President Donald Trump’s (R) moves against regulations regarding our showerheads, dishwashers, stoves and ranges, and other household appliances has triggered a thought in me regarding regulation and Congressional delegation.
As we all know, Congress has delegated rule-making to the Executive Branch agencies and Departments, and many of us think Congress has over-delegated. Congressmen have shown themselves loath to wholesale claw back that delegation and write their own regulations to give concrete effect to Congress’ statutes. Here’s an easier move Congress could make regarding that delegation and rule-making.
Let the agencies and Departments conduct their rule-making in the current way, with the requirement for a comment period, the regulators required to take seriously the public’s comments during that period, and the writing of the “final” rule. The added steps are these, and they are few:
1. The agency/Department is barred from implementing the rule at any time in draft form, including via “guidance” letter, before it takes formal, legal effect
2. When the agency/Department has finalized its rule, it must submit the rule to Congress for approval
3. Each house of Congress must approve the rule via floor debate and majority voteāthis is the step that gives the rule legal effect, not agency/Department finalization
4. Each house of Congress must approve the rule within 10 calendar days of its submittal to Congress
5. If both houses do not approve the rule within 10 calendar days, the rule is deemed disapproved, and it cannot take effect
6. If the rule is disapproved, whether by overt disapproval or by failure to approve within 10 days, the rule and no rule similar to it can be brought up again for six years
That last rule is especially important: it allows for the possibility of a complete turnover of the House of Representatives three times, it allows for the possibility of a complete turnover of the Senate, and it allows for the possibility of a complete turnover of the White House and, by extension, of the leadership of those agencies and Departments.

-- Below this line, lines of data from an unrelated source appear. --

DFT results

LiSr3As2H (space group Pnma, orthorhombic) | r2SCAN | Li phonon band center 342 cm^-1 | Sr phonon band center 109 cm^-1 | As phonon band center 124 cm^-1 | H phonon band center 827 cm^-1
Tb(SO4)F·H2O (space group P21/c, monoclinic) | r2SCAN | Tb phonon band center 133 cm^-1 | H phonon band center 1669 cm^-1 | S phonon band center 697 cm^-1 | O phonon band center 498 cm^-1 | F phonon band center 291 cm^-1
Hf4C3 (space group R-3m, rhombohedral) | r2SCAN | Hf phonon band center 149 cm^-1 | C phonon band center 565 cm^-1
Mn3(BO3)2 (space group Pnnm) | r²SCAN+U | Mn phonon band center 185 cm^-1 | B phonon band center 877 cm^-1 | O phonon band center 480 cm^-1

{"formula": "Bi2SnHf6", "sg": "P-62c", "xc": "GGA-PBEsol", "transverse acoustic velocity v_T in polycrystalline form [km s⁻¹]": 1.375, "Θ_D (elastic) [K]": 164.7}
{"formula": "InB2Al4N7", "sg": "R3m", "xc": "GGA-PBEsol", "hole conductivity effective mass (directional harmonic mean) [m_0]": 0.718}
{"formula": "Al4Ga2N3As3", "sg": "P3m1", "case": "uniaxial [1-100] strain of +0.8%", "xc": "GGA-PBEsol", "density of states N(E) averaged over approximately E_F ± 0.4 eV [states/eV per atom]": 0.105, "elastic strain energy [meV per atom]": 0.325, "uniaxial tensile stress (negative in compression) [GPa]": 0.846}
{"formula": "NbZrCN", "sg": "Pmma", "case": "(001) plane strained biaxially by +1%, remaining dimensions unchanged", "xc": "HSE", "calculated E_gap [eV]": 0.00}
{"formula": "V2LuO6", "sg": "C2/m", "xc": "HSE", "calculated E_gap [eV]": 0.00}
{"formula": "Al5GaN5Sb", "sg": "P3m1", "case": "biaxially strained by +2.25% in the (0001) plane", "xc": "vdW-DF2", "calculated E_gap [eV]": 0.00}
{"formula": "Ni6LuSe8", "sg": "Fm-3m", "xc": "PET-OMat-S (machine-learned potential)", "Hill-averaged shear modulus G_H [GPa]": 15.32, "E_VRH [GPa]": 42.87, "elastic constant C11 [GPa]": 91.13, "elastic constant C12 [GPa]": 60.14, "elastic constant C44 [GPa]": 15.21, "Poisson's ratio ν_H in the Hill approximation": 0.399}
{"formula": "AlPdSr", "sg": "P-62m", "xc": "PET-OMat-S (machine-learned potential)", "formation energy per atom [eV per atom]": -0.57}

We ran ωB97M-V//ωB97X-D3(BJ) on the gas-phase dissociation P(NMe2)2 → P(NMe2) + NMe2 (remark: not checked against measurements) and found that its BDE at 0 K is 2.72 eV.

When P21/c ZrO$_{2}$ (epitaxially strained to the (101) plane of the polar phase at +2% biaxial strain, in its own lowest-energy orientation) is calculated with r2SCAN+rVV10, the monoclinic cell angle is 94.6 deg, the volume per cation site is 33.19 Å^3 and the mean in-plane stress (tensile positive) is -9.9 GPa.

Calculated properties

Al5P3Se3 (Pmm2) by HSE06 => formation energy per atom -0.85 eV/atom
Be1 Na1 P1 (P-6m2, #187) by HSE06 => formation energy per atom -0.52 eV/atom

formula, space group, method, result
tetragonal PtLa₅Te₄, "I4/mmm, tetragonal", r2SCAN+rVV10, interband contribution to ε_2 at 3 eV 5.3; interband contribution to ε_2 at 5 eV 8.7
orthorhombic Ni₂Sc₂Si, "Immm, orthorhombic", r2SCAN, interband contribution to ε_2 at 0.5 eV 37; interband contribution to ε_2 at 0.75 eV 35; interband contribution to ε_2 at 1 eV 24; interband contribution to ε_2 at 1.25 eV 22; interband contribution to ε_2 at 1.5 eV 23; interband contribution to ε_2 at 2 eV 16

First-principles data

| Compound | Symmetry | System | Method | Result |
|---|---|---|---|---|
| PbCd14Te16 | P-42m | interstitial Ag | r2SCAN+rVV10 | effective volume of one added silver atom 7.3 Å3; net spin moment change of the simulation cell after inserting one silver atom 0.00 Bohr magnetons |
| MgHgSn2As4 | I-4 | - | r2SCAN+rVV10 | density 5.71 g/cc; energy relative to competing phases 13 meV per atom; energy of cohesion 2.93 eV atom⁻¹ |
| TaNiBe(100) slab | P4/nmm, no. 129 | - | r2SCAN meta-GGA | surface energy σ 2.70 J m⁻² |
| CsPb26Se26Br | R3m, no. 160 | - | HSEsol | calculated electronic band gap 0.79 eV |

NB: I posted the gist of this to DOGE’s Regulations.gov, which is DOGE’s call for, and Web site for receiving, suggestions for rule changes and rescission by us ordinary Americans.

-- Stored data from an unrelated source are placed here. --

DFT results

SevenNet-0 (machine-learned potential) run on Ga3NPAs [Imm2] finished: energy of formation = -0.2 eV/atom
vdW-DF2 run on monoclinic MgHf5N6 [C2/m, no. 12] (remark: doubtful: it includes the strain energy of another functional's geometry) finished: energy of formation = -1.8 eV/atom
hybrid DFT (HSE06) run on hexagonal Zr3NiCu2Al3 [P-62m, no. 189] (remark: doubtful: it includes the strain energy of another functional's geometry) finished: energy of formation = -0.6 eV/atom
SevenNet-l3i5 (machine-learned potential) run on monoclinic Ca2PtAu [P21/m, no. 11] finished: energy of formation = -0.9 eV/atom
DFT (r2SCAN) run on rhombohedral AgInSeTe [R3m, no. 160] finished: energy of formation = -0.3 eV/atom
OFR2 run on Bi2Ge3O9 [P63/m] (remark: doubtful: it includes the strain energy of another functional's geometry) finished: energy of formation = -1.5 eV/atom
DFT (r2SCAN) run on tetragonal VMoTaO6 [P-421m, no. 113] finished: energy of formation = -2.6 eV/atom
DFT (r2SCAN) run on tetragonal Y3RuAu2 [P4/mmm, no. 123] finished: energy of formation = -0.8 eV/atom
DFT-LDA run on monoclinic In2Al2PSb3 [Cm, no. 8] (remark: doubtful: it includes the strain energy of another functional's geometry) finished: energy of formation = -0.2 eV/atom
DFT (r2SCAN) run on Y8C3N [R-3m] finished: energy of formation = -0.7 eV/atom
SCAN+rVV10 run on Sc4ZrAg5 [P4/mmm] (remark: doubtful: it includes the strain energy of another functional's geometry) finished: energy of formation = -0.3 eV/atom
DFT (r2SCAN) run on Pd8Ga6SnGe [R3] finished: energy of formation = -0.6 eV/atom
hybrid DFT (HSE06) run on Co11Si5 [Pm-3m] (remark: doubtful: it includes the strain energy of another functional's geometry) finished: energy of formation = -0.3 eV/atom
SOGGA run on tetragonal La8Ag6CuAu [I4/mmm, no. 139] (remark: doubtful: it includes the strain energy of another functional's geometry) finished: energy of formation = -0.2 eV/atom
DFT-LDA run on monoclinic Mg2BN2Br [C2/c, no. 15] finished: energy of formation = -1.3 eV/atom
RPA@r2SCAN run on monoclinic V3Cr3W2 [C2, no. 5] finished: energy of formation = 0.0 eV/atom
PET-OMat-S (machine-learned potential) run on triclinic In5SnSb2AsTe [P1, no. 1] finished: energy of formation = -0.1 eV/atom
AM05 run on tetragonal In2AlTe4 [I-42m, no. 121] (remark: doubtful: it relaxed to a cell whose proportions differ from the given one's by over 8%) finished: energy of formation = -0.3 eV/atom
vdW-DF-C09 run on TiZn3 [P63/mmc] finished: energy of formation = -0.2 eV/atom
PET-OMAD-S (machine-learned potential) run on tetragonal HfNb2Si2 [P4/mbm, no. 127] finished: energy of formation = -0.8 eV/atom
DFT (r2SCAN) run on monoclinic MnFe2CoNi6 [P21/m, no. 11] finished: energy of formation = -0.1 eV/atom
DFT (r2SCAN) run on monoclinic Ni8Cu3 [C2/m, no. 12] (remark: doubtful: it includes the strain energy of another functional's geometry) finished: energy of formation = 0.0 eV/atom
DFT (r2SCAN) run on triclinic Tl8S2TeSe [P-1, no. 2] finished: energy of formation = -0.4 eV/atom
DFT (PBEsol) run on tetragonal Y2Sc2Cu4O4Te3Se [I4mm, no. 107] finished: energy of formation = -1.8 eV/atom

Because when I got to the head of the line, they were all out of humility, so I made up for it with an extra helping of hubris.

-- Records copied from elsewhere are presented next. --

formula	symmetry	case	functional	remark	result	observed
ordered In$_{0.5}$Ga$_{0.5}$Sb	#156	-	GGA-PBE	-	lattice constant a 4.533 angstrom; c 7.476 angstrom; density ρ 5.344 g/cm3; mean distance to the closest neighbouring atom 2.745 angstrom; shortest In nearest-neighbour distance 2.823 angstrom; maximum first-shell bond length around indium 2.872 angstrom	-
SnTe$_{2}$	-	two-dimensional (2D) nanosheet	PW91	-	electronic density of states near the Fermi level (within about 0.2 eV) 0.520 states/eV per atom	-
AlB2	P6/mmm	+2.25% biaxial strain in the (10-10) plane, other dimensions held	WC	-	E(ε) − E(0) 12.45 meV per atom; average in-plane stress (σ$_{xx}$ + σ$_{yy}$)/2 (tensile > 0) 9.652 GPa	-
C$_{5}$GeSi$_{2}$	#8	+2% strain along the [100] axis, no transverse cell relaxation	MACE-MPA-0 (machine-learned potential)	-	E(ε) − E(0) 5.814 meV per atom; uniaxial stress σ (positive in tension) 9.438 GPa	-
AlLuSn	#74	-	revPBE	-	electronic density of states near the Fermi level (within about 0.2 eV) 0.426 states/eV per atom	-
La2MnAlO6	P4/mmm	-	GGA-PBEsol	doubtful	spin polarisation near the Fermi level -51.22 %	-
AlFePtRh	#47	-	LDA	doubtful: it includes the strain energy of another functional's geometry	ΔH$_{f}$ -0.51 eV per atom	-
TaNbSb2	Pc	-	PET-OMAD-S (machine-learned potential)	-	lowest Γ-point phonon frequency excluding acoustic modes (imaginary reported as negative) 70.05 cm⁻¹	-
Ga$_{3}$O$_{12}$Sc$_{3}$W	#146	-	GGA-PBEsol	-	volume 10.8 Å3/atom	-
Al$_{2}$COTi$_{4}$	#164	-	GGA-PBEsol	-	lattice constant a 2.989 angstrom; c 13.60 angstrom; density ρ 4.316 g/cm3; mean distance to the closest neighbouring atom 2.261 angstrom	-
N$_{3}$NbTi$_{2}$	#12	C2/m ordered phase, 44% dissimilar pairs	rev-vdW-DF2	doubtful: it includes the strain energy of another functional's geometry	ΔH$_{f}$ -1.71 eV per atom	-
NiAs-type AlP	#194	ε$_{biax}$ = +1% in the (0001) plane	GGA-PBEsol	-	average Fermi velocity 6.392 10⁵ m/s; average in-plane stress (σ$_{xx}$ + σ$_{yy}$)/2 (tensile > 0) 2.018 GPa	-
Al2SeS	P-3m1	-	PBE+D3(BJ)	-	lowest Γ-point phonon frequency excluding acoustic modes (imaginary reported as negative) 23.79 cm⁻¹	-
MgMnO$_{8}$Ti$_{4}$	#216	-	GGA-PBE	-	magnetization M 0.18 μB/atom	-
AlC$_{4}$SiTa$_{6}$	#187	-	GGA-PBEsol	-	electronic density of states near the Fermi level (within about 0.4 eV) 0.321 states/eV per atom	-
NiAs-type AlAs	#194	-	r²SCAN	-	electronic density of states near the Fermi level (within about 0.2 eV) 0.152 states/eV per atom; average Fermi velocity 7.068 10⁵ m/s; relative energy vs. the wurtzite polymorph 311.8 meV per atom	-
HfPd$_{2}$Si$_{4}$Ta	#6	ε$_{biax}$ = +2% in the (100) plane	TPSS	-	electronic density of states near the Fermi level (within about 0.2 eV) 0.307 states/eV per atom	-
In2Pb	Fm-3m	-	RPBE	doubtful	electronic density of states near the Fermi level (within about 0.2 eV) 0.272 states/eV per atom	-
HfMg$_{2}$O$_{6}$Si	#146	-	GGA-PBE	-	density ρ 5.676 g/cm3; mean distance to the closest neighbouring atom 1.896 angstrom; lattice constant a 5.102 angstrom; c 13.68 angstrom; average nearest-neighbor distance at the 6-coordinate Hf site 2.103 angstrom	-
tetragonal O$_{3}$W	#130	ε$_{biax}$ = +2.4% in the (001) plane	PBE0@PBE	-	theoretical bandgap 2.81 eV	O3W (P21/c): band gap 2.8 eV (n-type)
Li$_{3}$Pb	#225	lattice parameters set to Li$_{3}$Ga values	PBE+D3	-	bulk elastic modulus 51 GPa	-
Al$_{2}$As$_{5}$Ga$_{2}$In	#8	under uniaxial strain of -1% in the [010] direction	GGA-PBEsol	-	volume 24.3 Å3/atom	-
Al$_{2}$NbO$_{8}$Sb	#8	-	PBE0	-	theoretical minimum vertical band gap 5.838 eV	-
Pd4GeSi3	P21	-	PET-OMat-S (machine-learned potential)	-	volume 15.5 Å3/atom	-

I would add one more requirement – each regulation must pass the Congress individually. There may be no clubbing together of any regulations to elicit approval of a batch which includes some favored and some disfavored regulations.
I agree. Good catch.
And one more rule: the “finalized” rule must be submitted by the Department/agency NLT the start of the business day next following that finalization. In truth, that will only beg the question, since the Department/agency can carry out its political collusion with Congressmen in the days and weeks prior to “finalization,” but there’s no point in leaving the collusion easy, and lots to be gained by attaching liability regarding the legitimacy of the finalization to the collusion.